§ **TASK ITEM**
Nothing in the data may change. Copy all of it exactly.

§ **COLLECTED DATA**
##############################

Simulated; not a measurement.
{"formula": "C8H14O4", "space_group": "P2_1/c", "property": "spin–orbit splittings at the band edges", "method": {"name": "r²SCAN with spin–orbit coupling", "program": "dft", "known_error": "In our tests on 11 semiconductors with no atom heavier than tellurium, r²SCAN's split-off energies were typically 5% under the measured ones (in Carrier and Wei, arXiv:cond-mat/0403409), while its gaps are usually too narrow, and its spin splittings have had only one test against measurement (Sakano et al., arXiv:1205.3005)."}, "notes": ["The bands, and so the gap, were made self-consistent with spin–orbit coupling, with no atom moved.", "The crystal has an inversion, which with time reversal keeps every level twofold, so no band's spins are split.", "Coordinates of k are in the reciprocal axes of the conventional cell.", "The remaining notes are on the crystal's structure and ground state.", "In a crystal of molecules, the gap in r²SCAN+rVV10 was typically 35 to 45% narrower than by G₀W₀ in our tests."], "values": {"r²SCAN_gap_without_the_coupling_eV": 5.69, "r²SCAN_gap_with_the_coupling_eV": 5.69, "valence_top_at": "near k = (0.5, 0.42, 0)", "conduction_bottom_at": "near k = (0.5, 0.38, 0)", "valence_spin_splitting_meV": 0, "valence_spin_splitting_coefficient_α_eV_Å": 0, "conduction_spin_splitting_meV": 0, "conduction_spin_splitting_coefficient_α_eV_Å": 0}, "structure": {"cell": {"a": 8.53, "b": 5.03, "c": 9.587, "beta": 93.22}, "sites": [["C", "4e", 0.0712, 0.0832, 0.0229], ["C", "4e", 0.1417, 0.0073, 0.1668], ["C", "4e", 0.2804, 0.183, 0.2103], ["C", "4e", 0.3713, 0.0968, 0.3404], ["H", "4e", 0.0386, 0.2058, 0.5219], ["H", "4e", 0.0528, 0.0196, 0.2447], ["H", "4e", 0.1614, 0.0586, 0.947], ["H", "4e", 0.1804, 0.7001, 0.6653], ["H", "4e", 0.2448, 0.1101, 0.7256], ["H", "4e", 0.3648, 0.1896, 0.1285], ["H", "4e", 0.4446, 0.6837, 0.0411], ["O", "4e", 0.3365, 0.5972, 0.9105], ["O", "4e", 0.4927, 0.2493, 0.8729]], "relaxed_in": "r²SCAN+rVV10", "starting_structure": "a measured one from the Crystallography Open Database"}, "ground_state": {"method": "r²SCAN+rVV10", "program": "dft", "energy_above_hull_meV_per_atom": 88, "magnetic_order": "none"}, "notes_on_the_results": {"notes": ["Without the coupling, neither edge is a threefold level that lies clear of the other bands, so no split-off energy is given.", "The remaining notes are on the crystal's structure and ground state.", "Its volume ends 6% smaller than in the measured structure from which it began. The calculation leaves out thermal and zero-point expansion."]}, "run_times": {"this_property": ["r²SCAN single point, 2 runs (52 atoms): 11 s (24 k-points) and 13 s (96 k-points) on 16 vCPUs (Intel Xeon).", "r²SCAN single point with band energies, 2 runs (52 atoms, 24 k-points): 6 s (bands at 21 k-points) and 17 s (bands at 70 k-points) on 16 vCPUs (AMD EPYC).", "r²SCAN+SOC single point with band energies (52 atoms, 24 k-points, with a search for the band edges over many further k-points): 19 s on 16 vCPUs (Intel Xeon).", "Together these used 18 vCPU-minutes."]}}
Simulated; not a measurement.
{"formula": "RbMnSbI6", "space_group": "P312", "property": "effective masses", "method": {"name": "r²SCAN+U+rVV10 without spin–orbit coupling or phonons, as the bare bands' conductivity masses, averaged over each edge's carriers at 300 K", "program": "The DFT code and BoltzTraP2 26.3.1"}, "notes": ["A carrier's mass is the harmonic mean over directions.", "The distance to the next band is the least at one k-point, among the states within 0.1 eV of the edge.", "Spin–orbit coupling on its heavy atoms can change the masses markedly.", "The moments are held in their order, which a real crystal may have lost at 300 K. Another order, even of nearly the same energy, can halve or double a heavy mass.", "These masses can depend strongly on the U, and with the same U two codes differed by a quarter in one of our tests. Real carriers in such a crystal may hop as small polarons, which are left out.", "The remaining notes are on the crystal's structure and ground state.", "In our tests on five chlorides and bromides, the gap in r²SCAN with a U was up to 1.5 eV too narrow.", "With spin–orbit coupling a gap in r²SCAN+U+rVV10 is usually too narrow, so it needn't be nearer the real one than the gap without.", "r²SCAN+U+rVV10 can choose the wrong magnetic order, or give one to a crystal that really has none."], "caution": "Some of these results are doubtful; see the notes after them.", "values": {"electron_mass_mₑ": 1.2, "electron_masses_by_direction_mₑ": {"in the ab plane": 1.3, "along c": 0.95}, "electron_density_of_states_mass_mₑ": 2.0, "effective_density_of_conduction_states_at_300_K_per_cm3": 7.3e+19, "distance_to_the_next_conduction_band_of_its_spin_eV": 0.01, "hole_mass_mₑ": 9.5, "hole_masses_by_direction_mₑ": {"in the ab plane": 10, "along c": 8.1}, "hole_density_of_states_mass_mₑ": 11, "effective_density_of_valence_states_at_300_K_per_cm3": 9.4e+20, "distance_to_the_next_valence_band_of_its_spin_eV": 0.0}, "structure": {"cell": {"a": 7.66, "c": 7.75}, "sites": [["Rb", "1a", 0, 0, 0], ["Mn", "1d", "1/3", "2/3", 0.5], ["Sb", "1f", "2/3", "1/3", 0.5], ["I", "6l", 0.0112, 0.377, 0.7225]], "relaxed_in": "r²SCAN+U+rVV10 (U = 1.7 eV on Mn)", "starting_structure": "a calculated one from the Alexandria database"}, "ground_state": {"method": "r²SCAN+U+rVV10", "program": "dft", "energy_above_hull_meV_per_atom": 48, "magnetic_order": "antiferromagnetic"}, "notes_on_the_results": {"notes": ["The magnetic cell is twice as large as the crystal's primitive cell. That folds the bands, so the next band can be the same one, brought from another wavevector.", "The remaining notes are on the crystal's structure and ground state.", "The spins lie 7.7 Å or more apart and hardly couple, so they would be paramagnetic at all but the lowest temperatures.", "The ground state's band edges weren't searched for again with spin–orbit coupling, so its gap with that may be too wide."], "on_the_method": {"known_error": "We have no test on magnets or on bands as narrow as its holes', whose masses depend strongly on the functional and the U, and whose real carriers often hop as small polarons."}}, "run_times": {"this_property": ["r²SCAN+U+rVV10 single point with band energies, 6 runs (18 atoms, 96 k-points, spin-polarised): from 60 s (bands at 27 k-points) to 8.7 min (bands at 320 k-points) on 16 vCPUs (Intel Xeon), summing to 27 min.", "BoltzTraP2, band interpolation and Boltzmann transport (18 atoms, 22 bands, 435 irreducible k-points): 4 s on 4 vCPUs (AMD EPYC).", "Together these used 7.2 vCPU-hours."]}}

##############################

§ **FINAL ANSWER**
Simulated; not a measurement.
{"formula": "C8H14O4", "space_group": "P2_1/c", "property": "spin–orbit splittings at the band edges", "method": {"name": "r²SCAN with spin–orbit coupling", "program": "dft", "known_error": "In our tests on 11 semiconductors with no atom heavier than tellurium, r²SCAN's split-off energies were typically 5% under the measured ones (in Carrier and Wei, arXiv:cond-mat/0403409), while its gaps are usually too narrow, and its spin splittings have had only one test against measurement (Sakano et al., arXiv:1205.3005)."}, "notes": ["The bands, and so the gap, were made self-consistent with spin–orbit coupling, with no atom moved.", "The crystal has an inversion, which with time reversal keeps every level twofold, so no band's spins are split.", "Coordinates of k are in the reciprocal axes of the conventional cell.", "The remaining notes are on the crystal's structure and ground state.", "In a crystal of molecules, the gap in r²SCAN+rVV10 was typically 35 to 45% narrower than by G₀W₀ in our tests."], "values": {"r²SCAN_gap_without_the_coupling_eV": 5.69, "r²SCAN_gap_with_the_coupling_eV": 5.69, "valence_top_at": "near k = (0.5, 0.42, 0)", "conduction_bottom_at": "near k = (0.5, 0.38, 0)", "valence_spin_splitting_meV": 0, "valence_spin_splitting_coefficient_α_eV_Å": 0, "conduction_spin_splitting_meV": 0, "conduction_spin_splitting_coefficient_α_eV_Å": 0}, "structure": {"cell": {"a": 8.53, "b": 5.03, "c": 9.587, "beta": 93.22}, "sites": [["C", "4e", 0.0712, 0.0832, 0.0229], ["C", "4e", 0.1417, 0.0073, 0.1668], ["C", "4e", 0.2804, 0.183, 0.2103], ["C", "4e", 0.3713, 0.0968, 0.3404], ["H", "4e", 0.0386, 0.2058, 0.5219], ["H", "4e", 0.0528, 0.0196, 0.2447], ["H", "4e", 0.1614, 0.0586, 0.947], ["H", "4e", 0.1804, 0.7001, 0.6653], ["H", "4e", 0.2448, 0.1101, 0.7256], ["H", "4e", 0.3648, 0.1896, 0.1285], ["H", "4e", 0.4446, 0.6837, 0.0411], ["O", "4e", 0.3365, 0.5972, 0.9105], ["O", "4e", 0.4927, 0.2493, 0.8729]], "relaxed_in": "r²SCAN+rVV10", "starting_structure": "a measured one from the Crystallography Open Database"}, "ground_state": {"method": "r²SCAN+rVV10", "program": "dft", "energy_above_hull_meV_per_atom": 88, "magnetic_order": "none"}, "notes_on_the_results": {"notes": ["Without the coupling, neither edge is a threefold level that lies clear of the other bands, so no split-off energy is given.", "The remaining notes are on the crystal's structure and ground state.", "Its volume ends 6% smaller than in the measured structure from which it began. The calculation leaves out thermal and zero-point expansion."]}, "run_times": {"this_property": ["r²SCAN single point, 2 runs (52 atoms): 11 s (24 k-points) and 13 s (96 k-points) on 16 vCPUs (Intel Xeon).", "r²SCAN single point with band energies, 2 runs (52 atoms, 24 k-points): 6 s (bands at 21 k-points) and 17 s (bands at 70 k-points) on 16 vCPUs (AMD EPYC).", "r²SCAN+SOC single point with band energies (52 atoms, 24 k-points, with a search for the band edges over many further k-points): 19 s on 16 vCPUs (Intel Xeon).", "Together these used 18 vCPU-minutes."]}}
Simulated; not a measurement.
{"formula": "RbMnSbI6", "space_group": "P312", "property": "effective masses", "method": {"name": "r²SCAN+U+rVV10 without spin–orbit coupling or phonons, as the bare bands' conductivity masses, averaged over each edge's carriers at 300 K", "program": "The DFT code and BoltzTraP2 26.3.1"}, "notes": ["A carrier's mass is the harmonic mean over directions.", "The distance to the next band is the least at one k-point, among the states within 0.1 eV of the edge.", "Spin–orbit coupling on its heavy atoms can change the masses markedly.", "The moments are held in their order, which a real crystal may have lost at 300 K. Another order, even of nearly the same energy, can halve or double a heavy mass.", "These masses can depend strongly on the U, and with the same U two codes differed by a quarter in one of our tests. Real carriers in such a crystal may hop as small polarons, which are left out.", "The remaining notes are on the crystal's structure and ground state.", "In our tests on five chlorides and bromides, the gap in r²SCAN with a U was up to 1.5 eV too narrow.", "With spin–orbit coupling a gap in r²SCAN+U+rVV10 is usually too narrow, so it needn't be nearer the real one than the gap without.", "r²SCAN+U+rVV10 can choose the wrong magnetic order, or give one to a crystal that really has none."], "caution": "Some of these results are doubtful; see the notes after them.", "values": {"electron_mass_mₑ": 1.2, "electron_masses_by_direction_mₑ": {"in the ab plane": 1.3, "along c": 0.95}, "electron_density_of_states_mass_mₑ": 2.0, "effective_density_of_conduction_states_at_300_K_per_cm3": 7.3e+19, "distance_to_the_next_conduction_band_of_its_spin_eV": 0.01, "hole_mass_mₑ": 9.5, "hole_masses_by_direction_mₑ": {"in the ab plane": 10, "along c": 8.1}, "hole_density_of_states_mass_mₑ": 11, "effective_density_of_valence_states_at_300_K_per_cm3": 9.4e+20, "distance_to_the_next_valence_band_of_its_spin_eV": 0.0}, "structure": {"cell": {"a": 7.66, "c": 7.75}, "sites": [["Rb", "1a", 0, 0, 0], ["Mn", "1d", "1/3", "2/3", 0.5], ["Sb", "1f", "2/3", "1/3", 0.5], ["I", "6l", 0.0112, 0.377, 0.7225]], "relaxed_in": "r²SCAN+U+rVV10 (U = 1.7 eV on Mn)", "starting_structure": "a calculated one from the Alexandria database"}, "ground_state": {"method": "r²SCAN+U+rVV10", "program": "dft", "energy_above_hull_meV_per_atom": 48, "magnetic_order": "antiferromagnetic"}, "notes_on_the_results": {"notes": ["The magnetic cell is twice as large as the crystal's primitive cell. That folds the bands, so the next band can be the same one, brought from another wavevector.", "The remaining notes are on the crystal's structure and ground state.", "The spins lie 7.7 Å or more apart and hardly couple, so they would be paramagnetic at all but the lowest temperatures.", "The ground state's band edges weren't searched for again with spin–orbit coupling, so its gap with that may be too wide."], "on_the_method": {"known_error": "We have no test on magnets or on bands as narrow as its holes', whose masses depend strongly on the functional and the U, and whose real carriers often hop as small polarons."}}, "run_times": {"this_property": ["r²SCAN+U+rVV10 single point with band energies, 6 runs (18 atoms, 96 k-points, spin-polarised): from 60 s (bands at 27 k-points) to 8.7 min (bands at 320 k-points) on 16 vCPUs (Intel Xeon), summing to 27 min.", "BoltzTraP2, band interpolation and Boltzmann transport (18 atoms, 22 bands, 435 irreducible k-points): 4 s on 4 vCPUs (AMD EPYC).", "Together these used 7.2 vCPU-hours."]}}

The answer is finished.